Work required: Select, from the material below, each line with "VASP" in it.

Records to process Block Start

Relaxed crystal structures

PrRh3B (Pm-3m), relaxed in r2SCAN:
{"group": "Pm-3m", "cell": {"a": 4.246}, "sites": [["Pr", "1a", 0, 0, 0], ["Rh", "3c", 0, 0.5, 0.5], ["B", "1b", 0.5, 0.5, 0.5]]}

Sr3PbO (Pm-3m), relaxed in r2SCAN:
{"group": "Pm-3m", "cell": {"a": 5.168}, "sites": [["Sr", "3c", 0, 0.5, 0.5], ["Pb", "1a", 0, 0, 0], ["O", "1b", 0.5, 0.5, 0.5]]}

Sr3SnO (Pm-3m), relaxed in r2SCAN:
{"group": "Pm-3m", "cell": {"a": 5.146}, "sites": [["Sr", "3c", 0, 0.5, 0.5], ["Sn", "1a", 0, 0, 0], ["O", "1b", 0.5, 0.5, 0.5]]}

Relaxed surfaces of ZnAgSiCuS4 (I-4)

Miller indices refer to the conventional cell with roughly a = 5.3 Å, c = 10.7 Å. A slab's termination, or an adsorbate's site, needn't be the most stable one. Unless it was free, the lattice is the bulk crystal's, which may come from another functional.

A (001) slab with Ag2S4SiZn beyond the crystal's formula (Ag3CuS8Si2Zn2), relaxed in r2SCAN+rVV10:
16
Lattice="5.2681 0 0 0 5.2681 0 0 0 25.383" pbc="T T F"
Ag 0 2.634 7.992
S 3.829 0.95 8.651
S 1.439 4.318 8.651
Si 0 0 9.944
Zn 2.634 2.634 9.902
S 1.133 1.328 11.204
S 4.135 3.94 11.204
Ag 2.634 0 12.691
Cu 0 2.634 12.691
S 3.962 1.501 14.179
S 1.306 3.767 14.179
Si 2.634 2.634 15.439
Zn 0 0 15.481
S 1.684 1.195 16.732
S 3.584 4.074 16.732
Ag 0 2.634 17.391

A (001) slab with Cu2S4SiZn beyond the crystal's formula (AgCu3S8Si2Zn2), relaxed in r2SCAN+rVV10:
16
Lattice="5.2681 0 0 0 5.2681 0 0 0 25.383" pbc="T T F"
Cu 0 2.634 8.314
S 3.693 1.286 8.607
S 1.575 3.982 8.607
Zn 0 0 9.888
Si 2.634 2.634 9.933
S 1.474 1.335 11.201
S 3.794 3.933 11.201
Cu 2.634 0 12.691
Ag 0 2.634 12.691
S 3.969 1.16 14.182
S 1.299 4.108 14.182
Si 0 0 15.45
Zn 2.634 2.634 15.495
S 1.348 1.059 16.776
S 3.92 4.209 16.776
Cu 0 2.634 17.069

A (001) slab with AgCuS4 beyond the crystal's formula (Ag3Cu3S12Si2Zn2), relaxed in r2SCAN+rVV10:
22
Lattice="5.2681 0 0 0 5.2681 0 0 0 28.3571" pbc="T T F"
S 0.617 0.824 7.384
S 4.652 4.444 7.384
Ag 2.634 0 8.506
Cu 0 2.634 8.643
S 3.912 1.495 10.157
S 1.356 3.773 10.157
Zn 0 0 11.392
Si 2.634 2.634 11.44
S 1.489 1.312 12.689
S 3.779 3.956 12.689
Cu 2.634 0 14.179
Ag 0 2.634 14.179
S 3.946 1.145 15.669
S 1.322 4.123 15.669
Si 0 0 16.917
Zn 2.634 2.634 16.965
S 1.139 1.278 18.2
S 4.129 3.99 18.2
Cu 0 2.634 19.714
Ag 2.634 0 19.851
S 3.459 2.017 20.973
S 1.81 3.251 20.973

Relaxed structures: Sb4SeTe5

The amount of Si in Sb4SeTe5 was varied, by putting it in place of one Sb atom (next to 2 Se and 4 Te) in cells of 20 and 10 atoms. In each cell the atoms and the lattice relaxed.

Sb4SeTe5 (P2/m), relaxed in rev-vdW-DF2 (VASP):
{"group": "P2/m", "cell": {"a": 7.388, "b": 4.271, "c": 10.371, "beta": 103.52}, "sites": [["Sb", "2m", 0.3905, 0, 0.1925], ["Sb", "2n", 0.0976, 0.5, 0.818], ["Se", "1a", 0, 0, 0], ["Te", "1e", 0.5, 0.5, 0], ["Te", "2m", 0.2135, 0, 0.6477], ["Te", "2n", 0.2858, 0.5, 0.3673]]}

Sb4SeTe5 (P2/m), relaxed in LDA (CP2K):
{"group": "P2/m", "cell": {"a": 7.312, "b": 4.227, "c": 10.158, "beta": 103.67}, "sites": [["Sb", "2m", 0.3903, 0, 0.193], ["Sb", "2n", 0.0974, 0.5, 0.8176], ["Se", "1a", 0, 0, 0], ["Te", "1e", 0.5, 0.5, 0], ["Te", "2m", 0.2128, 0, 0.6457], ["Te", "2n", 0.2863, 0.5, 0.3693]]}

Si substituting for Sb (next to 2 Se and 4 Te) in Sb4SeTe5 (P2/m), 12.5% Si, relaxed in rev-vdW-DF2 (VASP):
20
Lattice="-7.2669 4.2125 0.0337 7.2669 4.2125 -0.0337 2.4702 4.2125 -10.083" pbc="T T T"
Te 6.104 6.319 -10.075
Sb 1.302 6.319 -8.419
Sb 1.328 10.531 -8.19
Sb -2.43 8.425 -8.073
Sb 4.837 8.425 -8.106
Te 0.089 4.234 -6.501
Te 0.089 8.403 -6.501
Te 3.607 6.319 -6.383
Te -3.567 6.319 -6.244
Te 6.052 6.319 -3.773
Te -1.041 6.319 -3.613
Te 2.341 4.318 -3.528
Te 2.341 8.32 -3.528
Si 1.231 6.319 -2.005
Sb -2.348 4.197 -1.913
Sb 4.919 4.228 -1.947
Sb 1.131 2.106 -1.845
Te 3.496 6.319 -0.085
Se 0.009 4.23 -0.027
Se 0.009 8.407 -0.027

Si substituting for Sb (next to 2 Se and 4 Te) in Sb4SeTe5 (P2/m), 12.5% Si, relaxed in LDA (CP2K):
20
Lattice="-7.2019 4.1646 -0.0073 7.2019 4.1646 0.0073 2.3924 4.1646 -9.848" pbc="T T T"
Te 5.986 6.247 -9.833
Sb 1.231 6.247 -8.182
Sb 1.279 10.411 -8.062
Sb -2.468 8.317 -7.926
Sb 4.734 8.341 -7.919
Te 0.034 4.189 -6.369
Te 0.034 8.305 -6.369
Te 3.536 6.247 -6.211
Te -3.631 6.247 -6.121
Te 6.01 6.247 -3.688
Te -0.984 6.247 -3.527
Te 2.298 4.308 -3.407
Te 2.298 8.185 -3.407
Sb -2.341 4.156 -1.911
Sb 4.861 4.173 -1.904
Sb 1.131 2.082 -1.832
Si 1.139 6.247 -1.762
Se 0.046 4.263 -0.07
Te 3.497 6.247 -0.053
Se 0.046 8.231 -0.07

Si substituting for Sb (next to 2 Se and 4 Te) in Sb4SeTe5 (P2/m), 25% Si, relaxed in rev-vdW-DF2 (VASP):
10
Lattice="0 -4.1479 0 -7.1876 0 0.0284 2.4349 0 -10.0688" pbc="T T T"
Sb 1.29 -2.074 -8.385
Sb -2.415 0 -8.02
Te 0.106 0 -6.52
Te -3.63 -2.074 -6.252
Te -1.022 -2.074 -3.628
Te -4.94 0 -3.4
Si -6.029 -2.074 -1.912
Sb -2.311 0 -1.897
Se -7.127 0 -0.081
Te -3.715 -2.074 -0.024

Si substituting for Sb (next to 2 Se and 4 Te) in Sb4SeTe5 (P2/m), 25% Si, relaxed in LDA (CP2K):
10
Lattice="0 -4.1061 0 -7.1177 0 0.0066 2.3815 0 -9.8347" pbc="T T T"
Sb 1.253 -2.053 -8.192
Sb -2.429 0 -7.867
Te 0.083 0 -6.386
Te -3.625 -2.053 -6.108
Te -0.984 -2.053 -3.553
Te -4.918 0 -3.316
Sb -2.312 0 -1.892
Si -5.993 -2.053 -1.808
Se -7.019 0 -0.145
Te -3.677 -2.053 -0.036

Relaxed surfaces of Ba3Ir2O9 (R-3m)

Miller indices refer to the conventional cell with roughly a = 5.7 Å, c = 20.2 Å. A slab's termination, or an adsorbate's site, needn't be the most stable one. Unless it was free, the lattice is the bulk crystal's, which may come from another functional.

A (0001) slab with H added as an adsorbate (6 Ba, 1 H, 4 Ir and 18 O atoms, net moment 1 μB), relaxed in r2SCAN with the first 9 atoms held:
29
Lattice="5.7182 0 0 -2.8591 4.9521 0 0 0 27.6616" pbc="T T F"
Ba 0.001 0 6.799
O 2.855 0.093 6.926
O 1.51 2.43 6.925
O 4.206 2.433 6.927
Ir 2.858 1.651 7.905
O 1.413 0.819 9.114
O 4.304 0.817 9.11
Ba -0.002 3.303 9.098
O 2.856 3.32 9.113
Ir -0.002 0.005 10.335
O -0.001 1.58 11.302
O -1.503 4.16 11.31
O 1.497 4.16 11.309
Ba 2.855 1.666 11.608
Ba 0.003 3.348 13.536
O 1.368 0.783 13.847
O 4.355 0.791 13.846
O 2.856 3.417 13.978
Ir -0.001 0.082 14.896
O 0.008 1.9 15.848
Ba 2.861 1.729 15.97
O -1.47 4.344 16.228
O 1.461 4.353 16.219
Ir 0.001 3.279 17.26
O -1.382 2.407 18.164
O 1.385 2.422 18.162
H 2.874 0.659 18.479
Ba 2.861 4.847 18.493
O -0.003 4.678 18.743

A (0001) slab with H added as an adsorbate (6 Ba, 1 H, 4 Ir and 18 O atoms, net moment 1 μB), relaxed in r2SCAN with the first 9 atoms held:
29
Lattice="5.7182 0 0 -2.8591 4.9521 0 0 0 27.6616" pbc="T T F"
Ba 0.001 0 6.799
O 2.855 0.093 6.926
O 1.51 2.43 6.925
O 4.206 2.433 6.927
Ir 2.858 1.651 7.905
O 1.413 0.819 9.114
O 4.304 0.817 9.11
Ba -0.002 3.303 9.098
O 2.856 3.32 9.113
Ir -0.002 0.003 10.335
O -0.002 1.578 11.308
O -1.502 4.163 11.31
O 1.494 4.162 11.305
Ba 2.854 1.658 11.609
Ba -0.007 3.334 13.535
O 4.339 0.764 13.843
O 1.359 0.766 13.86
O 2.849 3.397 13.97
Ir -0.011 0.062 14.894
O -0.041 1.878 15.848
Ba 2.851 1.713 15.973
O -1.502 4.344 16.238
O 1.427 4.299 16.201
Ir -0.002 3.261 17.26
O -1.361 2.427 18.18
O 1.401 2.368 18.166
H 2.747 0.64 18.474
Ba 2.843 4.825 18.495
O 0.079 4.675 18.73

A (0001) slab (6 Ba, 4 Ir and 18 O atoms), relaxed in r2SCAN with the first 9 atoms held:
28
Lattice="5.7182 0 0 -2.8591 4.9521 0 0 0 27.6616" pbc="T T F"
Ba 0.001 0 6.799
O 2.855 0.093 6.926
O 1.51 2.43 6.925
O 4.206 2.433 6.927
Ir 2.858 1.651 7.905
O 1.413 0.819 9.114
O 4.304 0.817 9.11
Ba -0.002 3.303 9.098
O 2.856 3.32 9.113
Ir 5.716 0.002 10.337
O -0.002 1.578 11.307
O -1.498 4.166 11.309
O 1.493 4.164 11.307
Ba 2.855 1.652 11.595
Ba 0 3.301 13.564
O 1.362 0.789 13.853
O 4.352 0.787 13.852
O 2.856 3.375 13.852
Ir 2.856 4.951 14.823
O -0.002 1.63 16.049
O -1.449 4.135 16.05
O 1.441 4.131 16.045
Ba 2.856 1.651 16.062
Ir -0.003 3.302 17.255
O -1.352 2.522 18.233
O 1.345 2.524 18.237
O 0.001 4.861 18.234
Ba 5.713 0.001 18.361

Records to process Block End

Response for this exercise:
Sb4SeTe5 (P2/m), relaxed in rev-vdW-DF2 (VASP):
Si substituting for Sb (next to 2 Se and 4 Te) in Sb4SeTe5 (P2/m), 12.5% Si, relaxed in rev-vdW-DF2 (VASP):
Si substituting for Sb (next to 2 Se and 4 Te) in Sb4SeTe5 (P2/m), 25% Si, relaxed in rev-vdW-DF2 (VASP):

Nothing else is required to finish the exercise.